According to recent reports, the Roman Catholic Church has paid out more than $3.8 billion (through 2009) to victims of serial sexual abuse inflicted by their clergy who were allegedly providing spiritual nurture. (Yup, that’s a B.) Ouch.
That number only cloaks the true anguish those tyrannies have caused. Include those that have not yet been litigated plus the number made public since 2009, and the human tragedy defies comprehension. And lest you think this is a uniquely Catholic phenomenon, you no doubt have followed the on-going saga of arguably America’s most influential pastor in the mid-west, plus the sundry errant television pastors through the years; the tale is beyond devastating.

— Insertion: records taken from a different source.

# Values estimated by a neural network (not simulated directly)

ML-r²SCAN predicts that HfVAs [Pnma] has an estimated Eg of 0.00 eV.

ML-r²SCAN and r²SCAN+rVV10 gives ZrAs3 (P21/m) a refractive index of 4.5.
ML-r²SCAN gives RbBaPO4 (Pnma) a refractive index of 1.7.
ML-HSE gives Hg3H2As2O8 (C2/c) a refractive index of 1.9.
ML-HSE predicts that Ba2Ti13O22 (P21) has a refractive index of 2.5.
ML-HSEsol, of the electrons alone, at long wavelengths gives In2AlBiP3H3 (Cmc21) a refractive index of 2.8.
ML-r²SCAN and r²SCAN+rVV10 gives Cd7I12 (P2/m) a refractive index of 2.2.
ML-HSE gives C19H16N2 (P-1) a refractive index of 1.7.
ML-HSE predicts that LaMgSc5O10 (P21/c) has a refractive index of 2.0.
ML-HSE gives Li4P2S7 (C2/c) a refractive index of 2.0.
ML-r²SCAN and HSE06 predicts that BaCaCuO3 (C2/m) has a refractive index of 2.1.
ML-r²SCAN+rVV10 and HSE06 gives Ni(HfH4N2S)2(SHfN)2 (P63) a refractive index of 2.3.
ML-r²SCAN gives Zn4OF6 (P212121) a refractive index of 1.64.
ML-r²SCAN predicts that NaZn2AlSe4 (I-42m) has a refractive index of 2.3.
ML-HSE gives Ba6Co5O15 (R32) a refractive index of 2.2.
ML-HSE predicts that BaSr2CaSe4 (P2/m) has a refractive index of 2.2.
ML-r²SCAN predicts that In2SiO4(CO3) (P-1) has a refractive index of 1.8.
ML-r²SCANh, of the electrons alone, at long wavelengths gives Ru2PoO6 (Pnma) a refractive index of 3.4.
ML-r²SCAN, of the electrons alone, at long wavelengths predicts that Ra5Bi2O2 (Ima2) has a refractive index of 2.8.
ML-PBE0, of the electrons alone, at long wavelengths gives CsReS4 (Cmc21) a refractive index of 2.1.
ML-r²SCAN gives ReO(AsO4) (P4/n) a refractive index of 2.1.
ML-HSE gives Hg3Ga3TaSi2O14 (P321) a refractive index of 1.9.
ML-r²SCAN and r²SCAN+rVV10 predicts that Rb10Ca6Pd5Pb4Cl40 (C2/m) has a refractive index of 1.8.
ML-r²SCAN+rVV10 and HSE06 gives RuSi4O4F6 (P-1) a refractive index of 1.55.
ML-HSE06, of the electrons alone, at long wavelengths predicts that GeRu4SiO7(BO3)2 (P1) has a refractive index of 2.3.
| compound | functional | remark | work of separation [J/m²] |
|---|---|---|---|
| ErMg(110) on top of rhombohedral Ga2O3(0001), fit 2 | ML-r²SCAN+rVV10 | this method failed a lab check | 3.2 |
| PtO2(110) on top of NiAl(110) | ML-r²SCAN+rVV10 | this method failed a lab check | 3.5 |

Compound  Space group  System  Theory  Result
KGe3O  R-3m  -  ML-DFT-HSE06  predicted E_g 0.98 eV
Mo3Ni  Pm-3m  (2 1 1) facet  ML-DFT-r2SCAN  E_vac − E_F 4.28 eV
NiBiSb3Pd2  C2/m  -  ML-DFT-r2SCAN  formation energy per atom -0.24 eV atom⁻¹
Rb6Na2MnMo6O24·12H2O  R-3m  -  ML-r2SCAN+U+rVV10  formation energy per atom -1.61 eV atom⁻¹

Output of a DFT surrogate (not simulated directly):

tetragonal As$_2$MgO$_6$ (space group P4$_2$/mnm) | ML-DFT (r2SCAN) | estimated VBM–CBM gap 1.67 eV
cubic Ba$_4$LiB$_3$N$_6$ (space group Im$\bar{3}$m) | ML-DFT (r2SCAN) | estimated VBM–CBM gap 2.55 eV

| formula | symmetry | system | method | remark | result |
|---|---|---|---|---|---|
| P6/mmm NbAu2(11-20) on I4/mmm Ba4As2O(001) | - | - | ML-r2SCAN+rVV10 with HSE06 band edges | this method failed a lab check | n-type Schottky barrier height 0.22 eV |
| V3O6(SbO4) | P-4 | - | ML-r2SCAN+U | - | shear modulus μ 37.6 GPa |
| InSbS | P21/c | S vacancy | ML-r2SCAN with HSE06 band edges | further charges may be stable | (+1/0) level relative to the valence band maximum 0.34 eV |
| lithium uranium ruthenium oxide (LiURuO6) | P-31c | oxygen self-interstitial | ML-r2SCAN with HSE06 band edges | further charges may be stable | (0/-1) level relative to the valence band maximum 1.82 eV |
| Ge0.59375Si0.40625–Si heterointerface on GaAs(110) | - | - | ML-HSE06 + SOC | this method failed a lab check | conduction band offset of Si with respect to Si0.40625Ge0.59375 -0.36 eV |
| cesium mercury chloride (Cs3HgCl5) | I4/mcm | - | ML-r2SCAN+rVV10 | - | conduction-band effective mass 0.81 m_0 |
| rhenium iodide (ReI3) | P21/m | carbon-for-iodine substitution | ML-HSE06 hybrid DFT | further charges may be stable | (0/-1) level relative to the valence band maximum 1.01 eV |
| mercury beryllium telluride (HgBe7Te8) | P1 | - | ML-r2SCAN+rVV10 | without LO-TO splitting | highest phonon wavenumber at q = 0 (without LO–TO splitting) 531 cm-1 |
| GaSb0.875As0.125–In0.6875Al0.125Ga0.1875As0.6875Sb0.3125 heterointerface on GaAs(110) | - | - | ML-HSE06 + SOC | this method failed a lab check | conduction band offset of In0.6875Al0.125Ga0.1875As0.6875Sb0.3125 with respect to GaAs0.125Sb0.875 -0.32 eV |
| Hf2WB6 | Cm | (001) surface | ML-r2SCAN meta-GGA | - | E_surf 2.48 J/m2 |
| Ga0.3125In0.6875As–In0.125Al0.5625Ga0.3125As0.375Sb0.625 heterointerface on Ge(110) | - | - | ML-HSE06 + SOC | this method failed a lab check | valence band offset of In0.6875Ga0.3125As with respect to In0.125Al0.5625Ga0.3125As0.375Sb0.625 -0.34 eV |
| Ca8TiZn3Os3O22 | P21 | - | ML-r2SCAN meta-GGA | without LO-TO splitting | highest phonon wavenumber at q = 0 (without LO–TO splitting) 794 cm-1 |
| LiH2PO4 | Pna21 | - | ML-r2SCAN meta-GGA | - | ΔH_f -1.96 eV/atom |
| InRu4Al3 | P4/mmm | - | ML-r2SCAN meta-GGA | - | shear modulus μ 107 GPa |
| zinc nickel hafnium oxide (ZnNiHf2O6) | Cmmm | (021) surface, from the bulk band edges | ML-HSE06 hybrid DFT | - | IP 7.16 eV |
| Ag2CuAsS4 | Pc | - | ML-r2SCAN+rVV10 | without LO-TO splitting | highest phonon wavenumber at q = 0 (without LO–TO splitting) 377 cm-1 |
| platinum silicide (Pt2Si) | Pnnm | platinum hopping between interstitial positions, path: the easiest | ML-r2SCAN on a learned potential's paths | - | diffusion energy barrier 0.88 eV |
| film of crystalline HfRu on a-HfSiO4, interfacial oxygen 4.5 nm⁻² | - | - | ML-r2SCAN meta-GGA | a learned potential made the glass | unrelaxed work of separation 2.63 J/m2 |
| ScSr3 | P63/mmc | (10-10) surface | ML-r2SCAN meta-GGA | - | work function 2.68 eV |
| amorphous La70Al17Sb13 oxide | - | - | ML-HSE06 hybrid DFT | a learned potential made the glass | estimated E_gap (incl. tail states) 4.71 eV |
| strontium manganese neptunium oxide (SrMnNpO5) | P-1 | - | ML-r2SCAN+U and HSE06 | - | static k value 14.6 |
| β-AlGaO3–β-Al0.5In0.25Ga1.25O3 heterointerface on β-In0.25Ga1.75O3(001) | - | - | an ML model of a dielectric-dependent hybrid + SOC | this method failed a lab check | valence band offset of β-AlGaO3 with respect to β-Al0.5In0.25Ga1.25O3 -0.14 eV |
| amorphous Sm0.9Zr0.1O1.55 on SiGe | - | - | ML-r2SCAN with hybrid band edges | a learned potential made the glass; this method failed a lab check; 4f levels left out | conduction band offset of Sm0.9Zr0.1O1.55 with respect to SiGe 1.88 eV |
| calcium nickel mercury oxide (CaNi2HgO4) | C2/m | - | ML-r2SCANh | without LO-TO splitting | highest phonon wavenumber at q = 0 (without LO–TO splitting) 576 cm-1 |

What is not measurable is the number of those who are caused to look at the Christian church and say, “Who needs it? Doesn’t their favorite Book say something about, ‘By their fruits we will know them’?” That’s the reason you and I must be willing to look at the narrative I’ve sketched above and ask the question, “What’s going on here? How do I explain this to my kids? How do I explain this to my agnostic neighbor? How do I help similar victims in my own faith group find hope?”

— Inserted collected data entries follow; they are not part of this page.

Values estimated by a neural network for known or invented materials:

CuNiS2 in Pmn2_1, #31, (010) facet / ML-r²SCAN / E_vac − EF 5.77 eV
ZrCu2Ge2 in C2/m, #12, (111) facet / ML-r²SCAN / E_vac − EF 4.39 eV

Machine-learning estimates for known or invented materials

We ran ML-r2SCAN+rVV10 on amorphous B58La42 oxide (remark: a learned potential made the glass) and found that its formation energy is -3.17 eV/atom.
When amorphous 87.6HfO₂·12.4Al₂O₃ is calculated with ML-r2SCAN+rVV10 (remark: a learned potential made the glass), the formation energy is -3.63 eV/atom.
We ran ML-r2SCAN+rVV10 on amorphous (ZrO₂)₀.₄₂(HfO₂)₀.₃₅(TiO₂)₀.₂₃ (remark: a learned potential made the glass) and found that its formation energy is -3.61 eV/atom.
We ran ML-r2SCAN on Fe₆₃La₇B₃₀ glass (remark: a learned potential made the glass) and found that its formation energy is 0.01 eV/atom.
We ran ML-r2SCAN+rVV10 on amorphous 81HfO₂·14.9P₂O₅·4.2Nb₂O₅ (remark: a learned potential made the glass) and found that its formation energy is -3.32 eV/atom.
When amorphous 33.3La₂O₃·40HfO₂·26.7ZrO₂ is calculated with ML-r2SCAN+rVV10 (remark: a learned potential made the glass), the formation energy is -3.75 eV/atom.
We ran ML-r2SCAN+rVV10 on amorphous 52SiO₂·38TiO₂·10MgO (remark: a learned potential made the glass) and found that its formation energy is -3.07 eV/atom.
When amorphous Ge₅₈Si₈Se₃₄ is calculated with ML-r2SCAN+rVV10 (remark: a learned potential made the glass), the formation energy is -0.03 eV/atom.
We ran ML-r2SCAN+rVV10 on amorphous 52.1SrO·35.4WO₃·8.3ZrO₂·4.2Y₂O₃ (remark: a learned potential made the glass) and found that its formation energy is -3.01 eV/atom.
When amorphous 61SiO₂·23TiO₂·16CaO is calculated with ML-r2SCAN+rVV10 (remark: a learned potential made the glass), the formation energy is -3.11 eV/atom.
We ran ML-r2SCAN+rVV10 on amorphous Sb₁₉P₁₇S₆₄ (remark: a learned potential made the glass) and found that its formation energy is -0.19 eV/atom.
We ran ML-r2SCAN+rVV10 on amorphous 63WO₃·37SiO₂ (remark: a learned potential made the glass) and found that its formation energy is -2.43 eV/atom.
When amorphous 40.8B₂O₃·49.3SiO₂·9.9GeO₂ is calculated with ML-r2SCAN+rVV10 (remark: a learned potential made the glass), the formation energy is -2.64 eV/atom.
When amorphous Te80In20 oxide is calculated with ML-r2SCAN+rVV10 (remark: a learned potential made the glass), the formation energy is -1.24 eV/atom.
We ran ML-r2SCAN on W₅₇Al₂₃Hf₂₀ glass (remark: a learned potential made the glass) and found that its formation energy is 0.15 eV/atom.
When amorphous Nb54Hf27La19 oxide is calculated with ML-r2SCAN+rVV10 (remark: a learned potential made the glass), the formation energy is -3.27 eV/atom.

Estimates, from a fitted model

Columns: ML-estimated volume per atom V₀ [Å³]; ML-estimated thermal conductivity [W/(m K)]; ML-estimated modulus of compression [GPa]; ML-estimated highest Raman-active frequency [cm-1]; ML-estimated Debye θ [K]
MgBrF 18.7 3.8 39.6 461 310
CsMo3F3Cl4 23 1.2 19.4 526 170
Rb2Si3HfO9 14.7 2.1 75 1084 450
CsPrCdS3 29 0.9 28.3 306 190
Ba3Tb2Sb4S16 26 0.74 32.7 399 220
V2Tl5P3O15 15.9 1.3 34.7 1217 230
VCuF7 13.2 1.6 15.9 798 270
K2RbF4 19.7 1.1 25.6 334 230
CeCuP2 18.4 5.6 98 312 330
MnAsTe 23 3.7 37.4 236 220
CaCu3Sb2O 18.0 17 70 369 210
VHf5NH3I2Cl2 17.5 2.1 64 1181 220
NaPb2C2O6F 13.3 0.9 60 1483 280
RbRe3S4Br2 25 1.6 18.5 465 140
B7P2H7IBrN2 14.3 2.9 17.0 2914 260
Rb23Sn9Au12 39 0.61 14.8 163 110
According to ML-r2SCAN+U shifted to the HSE06 gap, FeS2O5 in Pbcn has a direct optical absorption onset E_onset at 10 μm⁻¹ of 4.93 eV.
According to ML-r2SCAN shifted to the HSE06 gap, Ho6Zn2CuTc3O18 in R3m has a direct optical absorption onset E_onset at 10 μm⁻¹ of 2.98 eV.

- O8 Si1 Y4 (Pnma, orthorhombic), at 300 K: ML-DFT-r2SCAN isotopically pure lattice thermal conductivity 2.97 W/(m K)
- LaDy2In5O12 (R-3), temperature: 300: ML-DFT-r2SCAN mean lattice thermal conductivity with one isotope of each element at 300 K by the Boltzmann equation in r2SCAN 5.9 W/(m K)
- Cu2HfS3 (C2221): ML-DFT-r2SCAN mean lattice thermal conductivity with one isotope of each element at 300 K by the Boltzmann equation in r2SCAN 1.45 W/(m K)
- indium tin sulfide (In4SnS7) (Pc, monoclinic), at 300 K: ML-DFT-r2SCAN isotopically pure lattice thermal conductivity 0.65 W/(m K)
- Ca1 Ga1 N1 S1 (Pca21, orthorhombic): ML-DFT-r2SCAN mean lattice thermal conductivity with one isotope of each element at 300 K by the Boltzmann equation in r2SCAN 4.3 W/(m K)
- aluminum antimonide (AlSb) (F-43m, cubic), at 300 K: ML-r2SCAN+rVV10 isotopically pure lattice thermal conductivity 61 W/(m K)
- La4 O13 Si3 Sr1 (P63, hexagonal), at 300 K: ML-DFT-r2SCAN isotopically pure lattice thermal conductivity 1.70 W/(m K)
- ordered Cs0.5Rb1.5CuAs (Pm, monoclinic), temperature: 300: ML-r2SCAN+rVV10 mean lattice thermal conductivity with one isotope of each element at 300 K by the Boltzmann equation in r2SCAN 0.61 W/(m K)
- lanthanum dysprosium tin oxide (LaDySn2O6) (P21/c, monoclinic), at 300 K: ML-r2SCAN+U isotopically pure lattice thermal conductivity 2.37 W/(m K)
- silver gold sulfide (AgAu31S16) (R-3m, rhombohedral): ML-DFT-r2SCAN mean lattice thermal conductivity with one isotope of each element at 300 K by the Boltzmann equation in r2SCAN 0.71 W/(m K)
- rubidium magnesium tin phosphide (Rb2Mg3SnP4) (Ibam, orthorhombic), temperature: 300: ML-DFT-r2SCAN mean lattice thermal conductivity with one isotope of each element at 300 K by the Boltzmann equation in r2SCAN 1.66 W/(m K)
- SnGeS2 (Pmc21), at 300 K: ML-r2SCAN+rVV10 isotopically pure lattice thermal conductivity 2.62 W/(m K)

Machine-learning estimates for known or invented materials (not simulated directly).

CdAg2GeSe4 (I-42m), silver antisite on the germanium site (Ag_Ge)
functional: ML-hybrid DFT (HSE06)
remark: further charges may be stable
acceptor level (0/-) above Ev: 0.44 eV

Al2Mg4Si2O11 (C2), aluminum antisite on the silicon site (Al_Si)
functional: ML-r2SCAN with HSE06 band edges
remark: further charges may be stable
acceptor level (0/-) above Ev: 1.56 eV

ML estimates for real and hypothetical materials.

When AgGaO₂ (silver gallate) (space group I4̄2d) is calculated with ML-r²SCAN shifted to the HSE06 gap, the birefringence (λ = 589 nm) is 0.062.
# Neural-network predictions (not calculations)

## F-43m GaP(100) on C2/c Y2GeO5(10-1)
ML-r2SCAN+rVV10 with HSE06 band edges results
valence offset (film less substrate): 3.4 eV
Estimates from a network trained on simulations

| Crystal | Symmetry | Theory | Remark | Result |
|---|---|---|---|---|
| Fd-3m CoCr2O4(100) on P63/mmc Na3P(0001) | - | ML-r2SCAN+rVV10 | this method failed a lab check | interface separation energy 1.55 J/m2 |
| Gd2 O1 Se2 | Pnma | ML-r²SCAN | - | shear modulus G 31.9 GPa |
# Surrogate-model predictions for possibly hypothetical materials (not first-principles results)

Task: estimate the ML-r2SCAN+rVV10 result for hexagonal LiCaSb (space group P63/mmc).
Answer: electron density-of-states effective mass 1.1 mₑ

Estimates, from a fitted model

# ML-estimated ΔH_f [eV/at.]; ML-estimated volume per atom [Å^3]; ML-estimated Debye temperature [kelvin]
Ir$_2$Pb$_9$ = -0.03, 26.5, 131
tetragonal FeI [P4$_2$/ncm, tetragonal] = -0.26, 27.0, 142
CeBrO = -3.29, 21.3, 254
MgN = -0.69, 11.30, 710
H$_4$NaPr = -0.52, 12.66, 375
TiSiNi$_2$ = -0.66, 12.09, 373
Y$_2$ZrO$_5$ = -3.90, 13.73, 515
MnPr$_2$O$_4$ = -3.24, 14.03, 385
S3Ge = -0.35, 24.6, 217
Pd2Mn = -0.35, 14.94, 306
GdCr$_5$O$_8$ = -2.55, 10.51, 552
Eu$_2$Lu = -0.08, 41.9, 127
hafnium pyroarsenate (HfAs$_2$O$_7$) = -2.18, 14.56, 398
AlMoSi = -0.44, 14.27, 591
NaTaCu$_6$ = 0.07, 14.22, 266
calcium selenite (CaSeO$_3$) = -2.12, 14.19, 381
tetragonal ScIO [P4/nmm, tetragonal] = -2.82, 22.4, 248
CeSn$_2$O$_6$ = -2.53, 12.89, 454
SiPbSeO$_6$ = -1.67, 12.63, 394
K$_6$Zn$_2$RuBr$_{14}$ = -1.44, 31.9, 139
MnCu$_5$ = 0.01, 12.44, 334
BaGa$_2$F$_8$ = -3.30, 13.05, 325
BaTb2Se4 = -2.23, 28.4, 222
samarium oxyfluoride (SmOF) = -4.18, 14.15, 395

The issue is complex. It’s about power. It’s about unconverted clergy. It’s about sin. But there are other pieces of it that are simpler. Let me work on one of those: The way we play church. It’s quite easy, for example, to fall into bad habits even when we study Scripture. I love it when I find verses that reinforce what I already believe. It makes me feel so, so right. But what about if, as I open my Bible in the morning, my first request is, “Dear God, may the same Spirit who inspired these words speak to me and help me understand how You want to change me today. Show me things I haven’t seen yet that are offensive to You. I pray that You will give me victory over those character flaws I don’t even recognize. My heart-cry to You this morning is, “In my life, Lord, be glorified…” whatever that takes.
Again, when I come to the study of the week’s lesson, whether in class or in private, the important thing is not that I do Monday’s section on Monday and Thursday’s section on Thursday. The important thing is, What does God want to say to me today that I desperately need to hear? The important assignment is not to fill in the empty blanks in the study guide, but to ask Him to show me where the empty spaces are in my character, and then fill them with Jesus. As young Samuel responded to God, “Speak, Lord, for Your servant is listening.” My testimony, too.